“Just go outside and play! Do something. Do anything. Yes, by yourself. Get out of here; go PLAY!” Whether we are willing to admit it, this is the familiar battle cry of all besieged parents. Despite our desire to be nurturing, educational, and engaged, at some point, all of us conjure forth the memory of hours spent outside, of summer afternoons and a mother’s voice saying, “I don’t want to see you until dinner.” Did this really happen, or is it a memory passed along from our beleaguered mothers, who in their turn wished to turn off the TV, and have a moment’s peace in which to think?
Yet, beneath all of the videos, DVDs, gaming systems, and scheduled activities lies one undeniable truth: at some point in our recent past, children knew how to play. Tin House Books’ timely reissue of the classic How to Do Nothing with Nobody All Alone by Yourself, by Robert Paul Smith, brings a much needed return to the essentials of childhood. First published in 1958, at the beginning of the entertainment era, How to Do Nothing with Nobody All Alone by Yourself is the result of a grown man’s research into the era of his own childhood. Filled with detailed instructions – and illustrations – for the sort of solitary games that children once passed along to each other, this book is a delightful reprieve from the incessant beeping, flashing dependence of modern childhood.
Some of the activities in the book carry the potential for mild danger. Smith himself acknowledges the risks in the characteristically common-sense fashion of his era. “It’s my belief that things themselves are not dangerous. It’s the people who use them … I can’t give you any better argument than that to use with your parents about any of the few things in this book that are dangerous…” At the beginning of the next paragraph, he comments, “So that’s the end of the lecture, and this is how you make a needle dart.”
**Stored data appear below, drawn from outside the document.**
crystal, space group, functional, remark, net magnetic moment [μB/atom]
MnFe₆As, I4/mmm, DFT (r2SCAN), -, 2.30
LiBiAc₂I₆, Cm, r2SCAN+D4, -, 0.00
Tl₃AlF₆, I4/m, DFT-PBE, -, 0.00
WICl₂, C2, r2SCAN+U+rVV10, -, 0.00
La₂AgIn₃, P3m1, DFT (r2SCAN), -, 0.00
La₂MgSn₂, P4/mbm, DFT-PBE, -, 0.00
MnV(BO₃)₂, R3̄, DFT-PBE, -, 0.60
NiAs-type PdTe, -, DFT (r2SCAN), -, 0.00
Mn₂FeF₆, P4₂/mnm, PBE+U, -, 0.00
ordered Ba₀.₅Ca₀.₅CO₃, P6̄c2, DFT (r2SCAN), -, 0.00
LiZrIrSn, F4̄3m, DFT-PBE, -, 0.00
β-BiI, C2/m, r2SCAN+D3, -, 0.00
ordered Cs₀.₅Rb₀.₅TcI₃, Fm3̄m, DFT (r2SCAN), -, 0.00
Li₅NS, P6̄m2, r2SCAN+rVV10, -, 0.00
Gd2Al3Ge4, Cmce, DFT (r2SCAN), the magnetic order is undecided, 0.00
CsLiMnO3, Cmcm, r2SCAN+U, -, 0.00
LiNiF₄, P2, r2SCAN+U, the magnetic order is undecided, 0.00
MgBeZnAs₂, P3m1, r2SCAN+rVV10, -, 0.00
BeP₂O₄F₄, I2₁3, r2SCAN+rVV10, -, 0.00
Nb₄Co₅Sb₅, I4̄, DFT-PBE, -, 0.00
Rb₃SrTlSn₃, Cmc2₁, DFT (r2SCAN), -, 0.00
Mg2Cu3Si, P63/mmc, DFT (r2SCAN), -, 0.00
Zr₂FeCo₂NiSi₄, P4̄m2, DFT (r2SCAN), -, 0.00
CuCo₃GaSe₅, C222, DFT (r2SCAN), -, 0.00
Ca₂C₆S, R3̄m, r2SCAN+rVV10, -, 0.00
AlPS₄, P4₂/nmc, r2SCAN+rVV10, -, 0.00
Mn6GaGe, I-4m2, DFT (r2SCAN), -, 0.00
Bi2CoO2F4, I4/mmm, r2SCAN+U+rVV10, -, 0.00
HoTl₃, Pm3̄m, DFT-PBE, 4f moments left out, 0.00
Rb₂TeS₂, Pmmn, r2SCAN+rVV10, -, 0.00
RbAlTe₂, C2/c, DFT-PBE, -, 0.00
CaAg₂Ge₂, I4/mmm, DFT (r2SCAN), -, 0.00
Calculated properties

formula & space group & system & measured & theory & remark & result \\
\hline
purple plague (AuAl2) & - & - & volume = 18.00 Å³/atom (diffraction) & PBE & - & volume 19 Å³/atom \\
Co2AgCu & P-6m2 & constrained to the Co2AgAl lattice & - & PBE & doubtful & net moment 0.8 μB/atom \\
ordered Al2S1.5Se1.5 & P2/m & uniaxial [100] strain of -1.5% & - & PBE+D3(BJ) & - & volume 20 Å³/atom \\
TiSiC2 & R3m & uniaxial [0001] strain of -1% & - & PET-OMat-S (machine-learned potential) & - & volume 12 Å³/atom \\
CaZn2N2 & P2/m & - & - & PET-OMat-S (machine-learned potential) & - & energy of formation -0.2 eV/atom \\
BaSrTi2O6 & Amm2 & -3% biaxial strain parallel to (001) & - & PET-MAD-S 1.6 (machine-learned potential) & - & energy relative to the unstrained cell 16.50 meV/atom; mean in-plane stress, positive in tension -5.370 GPa \\
CeIr3B2 & P6/mmm & - & - & PBEsol & - & net moment 0.1 μB/atom \\
ordered Ga0.75Al0.25As & P3m1 & - & - & GFN1-xTB (tight binding) & - & volume 23 Å³/atom \\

Personally, I’m intrigued by any book for children that comes with a liability disclaimer, as this one does on the back flyleaf. It may be perverse, but in an era where coffee cups caution us that coffee is, in fact, hot, I kind of like a book that teaches children how to play games with a scout knife. So, some parents may want to forbid their children from exploring the section on “mumbly-peg.” I, however, can’t wait to point out to my fifth-grader that the awl on her pocket knife has a use beyond punching holes in things. I was also intrigued to finally find a definition and description of mumbly-peg.
Smith’s introductory paragraph is glorious. “If things were as they should be, another kid would be telling you how to do these things, or you’d be telling another kid. But since I’m the only kid left around who knows how to do these things – I’m forty-two years old, but about these things I’m still a kid – I guess it’s up to me.” Smith lays down one rule which will confound many modern children. “The rule about this book is there’s no hollering for help. If you follow the instructions, these things will work, if you don’t, they won’t.”
News and magazine articles depict parents who accompany their children to college, smoothing out every bump along the way. What a joy to give children something they can do without “hollering for help.” The activities in this book are probably best suited for middle-schoolers, but Smith himself puts it best. “I don’t know how old you are, and I really don’t know any more how old I was when I did the different things in this book, so if you find that some of the things are too old for you – wait until you’re old enough to do them. If you find that some of the things in the book are too young for you, first figure out if they’re really too young, if nobody else knows that you’re doing them.”
From the basics of paper airplanes to the many uses of horse chestnuts and empty spools, How to Do Nothing with Nobody All Alone by Yourself is replete with the sort of fun that childhood should be, and too rarely is.